A draft budget submitted to Greek Parliament yesterday raises serious and legitimate questions about the country’s privatizations agenda, which, based on the draft, is now expected to raise 437 million euros in 2017, well under the 2.2 billion-euro objective set, through legislation, last May.
In other words, the initial privatization revenues objective appears would be undercut by 80 percent, according to the budget plan. This could only be so if part-privatizations concerning major corporations such as PPC, the main power utility, DEPA, the Public Gas Corporation, and ELPE, Hellenic Petroleum, are excluded from the Greek State’s sales list, as energy minister Panos Skourletis has repeatedly said would be the case.
If this is the case, the privatizations agenda is headed towards major revisions, which promises to spark friction, including with the country’s lenders. Yesterday, finance ministry officials pointed the finger at TAIPED, the State Privatization Fund, noting it had come up with the 437 milion-euro figure, while the fund contended it had provided a different figure. TAIPED sources said a correction will follow.
Whatever the case, this latest round of confusion does nothing to offer any clarity to the coountry’s already-blurry privatizations agenda. Serious doubts have also been raised about the 6.2 billion-euro privatization revenues objective set until 2018.

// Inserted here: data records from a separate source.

{"compound": "Be₄CdZn₃S₈", "space_group": "No. 156", "method": "PET-MAD-S 1.6 (machine-learned potential)", "c44 [GPa]": 33.36, "Poisson's ratio (Hill)": 0.285, "longitudinal sound velocity v_l (polycrystalline) [km s⁻¹]": 6.139, "transverse acoustic velocity v_T in polycrystalline form [km s⁻¹]": 3.367, "Debye temperature (elastic) [K]": 429.6}
{"compound": "IrRhCdIn", "space_group": "No. 216", "method": "LDA+SOC", "c44 [GPa]": 111.7, "Poisson's ratio (Hill)": 0.340, "longitudinal sound velocity v_l (polycrystalline) [km s⁻¹]": 4.636, "transverse acoustic velocity v_T in polycrystalline form [km s⁻¹]": 2.283, "Debye temperature (elastic) [K]": 304.5}
{"compound": "Mg₂Hg₄STe₅", "space_group": "No. 156", "method": "PET-OMAD-S (machine-learned potential)", "c44 [GPa]": 9.30, "Poisson's ratio (Hill)": 0.375, "longitudinal sound velocity v_l (polycrystalline) [km s⁻¹]": 2.901, "transverse acoustic velocity v_T in polycrystalline form [km s⁻¹]": 1.298, "Debye temperature (elastic) [K]": 136.6}
{"compound": "BaCaAuBi", "space_group": "No. 216", "method": "PBEsol", "c44 [GPa]": 6.82, "Poisson's ratio (Hill)": 0.365, "longitudinal sound velocity v_l (polycrystalline) [km s⁻¹]": 2.670, "transverse acoustic velocity v_T in polycrystalline form [km s⁻¹]": 1.232, "Debye temperature (elastic) [K]": 132.3}
{"compound": "KLaSSe", "space_group": "No. 160", "method": "PET-OMat-S (machine-learned potential)", "c44 [GPa]": 17.96, "Poisson's ratio (Hill)": 0.252, "longitudinal sound velocity v_l (polycrystalline) [km s⁻¹]": 3.964, "transverse acoustic velocity v_T in polycrystalline form [km s⁻¹]": 2.284, "Debye temperature (elastic) [K]": 240.0}
{"compound": "MgHfIrAl", "space_group": "No. 216", "method": "PBEsol", "c44 [GPa]": 103.5, "Poisson's ratio (Hill)": 0.335}
{"compound": "Rb₅CuSbAs", "space_group": "No. 160", "method": "PET-MAD-S 1.6 (machine-learned potential)", "c44 [GPa]": 5.66, "Poisson's ratio (Hill)": 0.300}
{"compound": "Ga₅AlPAs₅", "space_group": "No. 156", "method": "PET-OMat-S (machine-learned potential)", "c44 [GPa]": 33.73, "Poisson's ratio (Hill)": 0.237, "Vickers hardness H_V from an empirical formula [GPa]": 6.030, "longitudinal sound velocity v_l (polycrystalline) [km s⁻¹]": 4.995, "transverse acoustic velocity v_T in polycrystalline form [km s⁻¹]": 2.931, "Debye temperature (elastic) [K]": 338.9}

an O vacancy with added Cl near the interface of amorphous HfO2 on amorphous InGa3Zn2O8, 0.2 Å into the amorphous HfO2 from interface 1; r2SCAN (remark: one site in one model; shallow levels aren't counted); stable charge across the gap of amorphous InGa3Zn2O8 1 e
Sn_Ga near the a-Al2O3/a-InGa3Zn2O8 interface, 0.7 Å deep in a-InGa3Zn2O8, measured from interface 1; r2SCAN (remark: one site in one model; shallow levels aren't counted); stable charge across the gap of amorphous InGa3Zn2O8 1 e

Privatization revenues this year are not expected to exceed 2 billion euros. Given the 437 million-euro forecast for 2017, privatization revenues will need to reach 4 billion euros in 2018 if the aforementioned 6.2 billion-euro target is to be achieved. This is considered practically impossible, meaning the 6.2 billion-euro objective will need to be revised.
Privatization revenue objectives set in May specified a target of 2.5 billion euros for 2016, 2.2 billion euros for 2017 and 1.1 billion euros for 2018.